We are not alone in our need to apply these steps to ‘recover’ our nation. Other governments and societies have systematically attempted to deal with their history and break long-standing patterns of thinking and behavior using these principles. After apartheid was declared over in South Africa, Mandella and other leaders recognized the need to put the ‘past in the past’, to forgive and move on. The Truth and Reconciliation Commission was set up to undertake a ‘rigorous inventory’ of what happened. Getting past crimes and mistakes out in the open allowed the population as a whole to let go and begin a process of healing. Argentina is just beginning to approach the pain of its own dark past and the ‘dirty war’ in a similar manner. In Canada, a reconciliation process has been initiated to deal with the decades of abuse in ‘residential schools’ set up for aboriginal children. The need for such structures can be found in a long list of societies where institutionalized conflict has become a core component of the culture.

Institutions don’t act. People do. If we are to ‘recover’ the American spirit of democracy and restore respect, civil discourse and trust in our leaders, we must recognize and acknowledge the dark side of (at least) the last 30 years or so of ethical deterioration in our politics and business practices. We must acknowledge we’re sliding into a fragmented and polarized state and that we’ve lost control. Let’s look deeply at our own values and our actions. Let us as citizens acknowledge our role in fanning the flames and histrionics that ace currently passing for ‘political debate’. Let’s acknowledge where we’ve sold out to expediency, cleverness, or cynical justification (“It doesn’t really matter”) for cutting corners or compromising who we are for short-term gratification or position. This is a step we as individuals can all take. 

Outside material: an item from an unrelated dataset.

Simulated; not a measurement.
{"formula": "Na2UGeTe4", "space_group": "P2/m", "property": "orbital make-up of the electronic states", "method": {"name": "r²SCAN+rVV10, with Löwdin's projections of the states", "program": "our DFT code", "known_error": "In our tests on 61 crystals, our DFT code and VASP agreed within 0.05 eV on a centre and 1 point on a share nine times in ten, but another choice of orbitals often changes a share by 10 to 60% of itself, and typically moves a centre by 0.1 eV, or by 0.3 for an early metal's d and 0.7 for a metal's p."}, "notes": ["Our DFT code projects the states on free atoms' orbitals, made orthogonal by Löwdin's method, and our own script averages over energy, so counts and shares are approximate.", "A shell's centre is the mean energy of the middle 80% of its filled states, over all its element's atoms, and its marks are the means around their 10% and 90% points. Its count includes its share of the bonds, so a formally empty shell has one too.", "Energies are from the valence-band top, and states are counted down to −12 eV, or −17 for U 6d, Ge 4s, Ge 4p, Te 5s and Te 5p. A shell may have gaps between its marks, so its centre is a mean and needn't be a level. Weight in a distant band can pull a mark far out, and the centre too.", "In reality the 5f states of U are much changed by spin–orbit coupling and by correlation, which are left out, so their figures are only a rough guide.", "The shares of the highest filled and the lowest empty state are means over any states that are degenerate with them. Those within 0.3 eV can differ, since a flatter band nearby can outweigh that state.", "The rest of the states lies in shells that aren't named, such as most elements' outer s, or in no orbital, as between the atoms. Most metals' empty p shells aren't projected on, so their neighbours' counts and shares take in part of that weight.", "The d shell of U is wide enough to take in part of the neighbours' states, so its weight in the filled states can be too high.", "These states are calculated without spin–orbit coupling, which would split Te 5p.", "The remaining notes are on the crystal's structure and ground state.", "A partly filled 5f shell has several states in r²SCAN, and a calculation can end in one that is up to 0.1 eV per atom above the lowest, with another gap and another ranking of the magnetic orders.", "The ground state's moments on uranium are the spins alone, without the orbital moments that spin–orbit coupling brings. The real moments on uranium, and their order, may be quite different, or they may vanish.", "Spin–orbit coupling, which is left out, splits the 5f bands of uranium, and may change the band gap markedly.", "r²SCAN+rVV10 can choose the wrong magnetic order, or give one to a crystal that really has none."], "caution": "The crystal's structure or ground state is in some doubt; see the notes after the results.", "structure": {"cell": {"a": 7.631, "b": 4.417, "c": 7.684, "beta": 108.86}, "sites": [["Na", "1a", 0, 0, 0], ["Na", "1e", 0.5, 0.5, 0], ["U", "1f", 0, 0.5, 0.5], ["Ge", "1g", 0.5, 0, 0.5], ["Te", "2m", 0.2499, 0, 0.7328], ["Te", "2n", 0.2586, 0.5, 0.275]], "relaxed_in": "r²SCAN+rVV10", "starting_structure": "a calculated one from the Alexandria database"}, "values": {"filled_shells": {"U 6d": {"electrons_per_atom": 2.5, "centre_eV": null, "lower_mark_eV": null, "upper_mark_eV": -1.2}, "U 5f": {"electrons_per_atom": 2.9, "centre_eV": -0.81, "lower_mark_eV": -1.9, "upper_mark_eV": -0.3}, "Ge 4s": {"electrons_per_atom": 1.9, "centre_eV": -6.9, "lower_mark_eV": -10.7, "upper_mark_eV": -0.8}, "Ge 4p": {"electrons_per_atom": 2.0, "centre_eV": null, "lower_mark_eV": null, "upper_mark_eV": -1.8}, "Te 5s": {"electrons_per_atom": 1.7, "centre_eV": -10.72, "lower_mark_eV": -11.4, "upper_mark_eV": -8.8}, "Te 5p": {"electrons_per_atom": 4.5, "centre_eV": -2.18, "lower_mark_eV": -3.7, "upper_mark_eV": -0.9}}, "shares_within_0.3_eV_of_the_valence_band_top_percent": {"U 5f": 68, "Te 5p": 25, "U 6d": 4, "Ge 4s": 1, "Ge 4p": 1, "the rest": 1}, "shares_within_0.3_eV_of_the_conduction_band_bottom_percent": {"U 5f": 76, "Te 5p": 18, "U 6d": 1, "Ge 4p": 1, "the rest": 3}, "shares_of_the_highest_filled_state_percent": {"U 5f": 68, "Te 5p": 31, "Ge 4p": 1, "the rest": 1}, "shares_of_the_lowest_empty_state_percent": {"U 5f": 85, "Te 5p": 12, "Te 5s": 1, "the rest": 3}, "other_spins_edge_below_the_valence_band_top_eV": 0.26, "other_spins_edge_above_the_conduction_band_bottom_eV": 0.95, "top_and_bottom_have_opposite_spins": false}, "ground_state": {"method": "r²SCAN+rVV10", "program": "our DFT code", "energy_above_hull_meV_per_atom": 37, "magnetic_order": "ferromagnetic"}, "notes_on_the_results": {"notes": ["Part of U 6d lies far down, among the s bands, which pull its lower mark down to −10.8 eV, and can pull its centre too, which comes out at −3.43 eV, so neither is given as a value.", "Part of Ge 4p lies far down, among the s bands, which pull its lower mark down to −9.9 eV, and can pull its centre too, which comes out at −3.71 eV, so neither is given as a value.", "The remaining notes are on the crystal's structure and ground state.", "In r²SCAN+rVV10, a gap as narrow as this crystal's is often half the real one, or less."]}, "run_times": {"this_property": ["Our DFT code, r²SCAN+rVV10 single point with density of states, 2 runs (8 atoms, 832-point k-mesh for the density of states, spin-polarised): 2.4 min (112 k-points) and 6.4 min (360 k-points) on 16 vCPUs (Intel Xeon)."]}}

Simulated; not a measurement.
{"formula": "C13H11ClN2O7", "space_group": "P-1", "property": "orbital make-up of the electronic states", "method": {"name": "r²SCAN+rVV10, with Löwdin's projections of the states", "program": "our DFT code", "known_error": "In our tests on 61 crystals, our DFT code and VASP agreed within 0.05 eV on a centre and 1 point on a share nine times in ten, but another choice of orbitals often changes a share by 10 to 60% of itself, and typically moves a centre by 0.1 eV, or by 0.3 for an early metal's d and 0.7 for a metal's p."}, "notes": ["Our DFT code projects the states on free atoms' orbitals, made orthogonal by Löwdin's method, and our own script averages over energy, so counts and shares are approximate.", "A shell's centre is the mean energy of the middle 80% of its filled states, over all its element's atoms, and its marks are the means around their 10% and 90% points. Its count includes its share of the bonds, so a formally empty shell has one too.", "What a shell has below the lowest energy that is counted, as in the 2s bands of N, O and F, is left out, so its count can be short.", "Energies are from the valence-band top, and states are counted down to −12 eV. A shell may have gaps between its marks, so its centre is a mean and needn't be a level. Weight in a distant band can pull a mark far out, and the centre too.", "The shares of the highest filled and the lowest empty state are means over any states that are degenerate with them. Those within 0.3 eV can differ, since a flatter band nearby can outweigh that state.", "The rest of the states lies in shells that aren't named, such as most elements' outer s, or in no orbital, as between the atoms.", "The remaining notes are on the crystal's structure and ground state.", "In a crystal of molecules, the gap in r²SCAN+rVV10 was typically 35 to 45% narrower than by G₀W₀ in our tests."], "values": {"filled_shells": {"C 2p": {"electrons_per_atom": 2.7, "centre_eV": -4.47, "lower_mark_eV": -9.0, "upper_mark_eV": -0.8}, "H 1s": {"electrons_per_atom": 0.7, "centre_eV": -5.27, "lower_mark_eV": -9.4, "upper_mark_eV": -2.8}, "O 2p": {"electrons_per_atom": 4.6, "centre_eV": -2.67, "lower_mark_eV": -7.3, "upper_mark_eV": -0.1}, "N 2p": {"electrons_per_atom": 2.4, "centre_eV": -6.51, "lower_mark_eV": -9.8, "upper_mark_eV": -2.6}, "Cl 3p": {"electrons_per_atom": 1.4, "centre_eV": -6.97, "lower_mark_eV": -7.3, "upper_mark_eV": -5.2}}, "shares_within_0.3_eV_of_the_valence_band_top_percent": {"O 2p": 86, "C 2p": 12, "the rest": 1}, "shares_within_0.3_eV_of_the_conduction_band_bottom_percent": {"C 2p": 50, "O 2p": 30, "N 2p": 16, "H 1s": 1, "the rest": 3}, "shares_of_the_highest_filled_state_percent": {"O 2p": 85, "C 2p": 14, "the rest": 1}, "shares_of_the_lowest_empty_state_percent": {"C 2p": 48, "O 2p": 33, "N 2p": 16, "the rest": 3}}, "structure": {"cell": {"a": 7.755, "b": 7.858, "c": 12.554, "alpha": 105.5, "beta": 105.53, "gamma": 98.63}, "sites": [["C", "2i", 0.1191, 0.331, 0.3982], ["C", "2i", 0.1349, 0.7164, 0.2089], ["C", "2i", 0.1493, 0.4045, 0.2244], ["C", "2i", 0.1633, 0.8443, 0.1548], ["C", "2i", 0.1607, 0.369, 0.5175], ["C", "2i", 0.178, 0.5499, 0.1702], ["C", "2i", 0.1994, 0.4547, 0.353], ["C", "2i", 0.2433, 0.5145, 0.0756], ["C", "2i", 0.2731, 0.6481, 0.0261], ["C", "2i", 0.2759, 0.9538, 0.0165], ["C", "2i", 0.2883, 0.5298, 0.5896], ["C", "2i", 0.3266, 0.6162, 0.428], ["C", "2i", 0.3741, 0.6534, 0.5479], ["H", "2i", 0.0214, 0.2065, 0.3393], ["H", "2i", 0.0751, 0.7475, 0.2782], ["H", "2i", 0.0998, 0.2754, 0.5544], ["H", "2i", 0.1316, 0.9761, 0.1795], ["H", "2i", 0.1717, 0.032, 0.0159], ["H", "2i", 0.2748, 0.3856, 0.0415], ["H", "2i", 0.2756, 0.8925, 0.928], ["H", "2i", 0.3255, 0.6296, 0.9532], ["H", "2i", 0.3929, 0.7101, 0.3935], ["H", "2i", 0.4102, 0.0418, 0.0721], ["H", "2i", 0.4721, 0.7765, 0.6086], ["O", "2i", 0.0849, 0.2471, 0.1605], ["O", "2i", 0.105, 0.0769, 0.6693], ["O", "2i", 0.2099, 0.5237, 0.7528], ["O", "2i", 0.2963, 0.2264, 0.8658], ["O", "2i", 0.336, 0.9467, 0.7586], ["O", "2i", 0.4195, 0.2121, 0.7108], ["O", "2i", 0.4913, 0.6522, 0.7774], ["N", "2i", 0.2344, 0.8097, 0.0666], ["N", "2i", 0.3334, 0.5714, 0.7156], ["Cl", "2i", 0.2892, 0.1161, 0.7511]], "relaxed_in": "r²SCAN+rVV10", "starting_structure": "a measured one from the Crystallography Open Database"}, "ground_state": {"method": "r²SCAN+rVV10", "program": "our DFT code", "energy_above_hull_meV_per_atom": 565, "magnetic_order": "none"}, "run_times": {"this_property": ["Our DFT code, r²SCAN+rVV10 single point with density of states (68 atoms, 48 k-points, 320-point k-mesh for the density of states): 2.2 min on 16 vCPUs (AMD EPYC)."]}}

Telling an ugly truth is always a painful process. But in the end, it is the only pathway to freedom and full recovery. For those who have traveled this road, we also know that, at the end of the day, exercising this kind of rigorous honesty helps us find power, joy, freedom and love for ourselves and our fellow human beings. And that is where we may begin to recover the possibility of our constitutional democracy.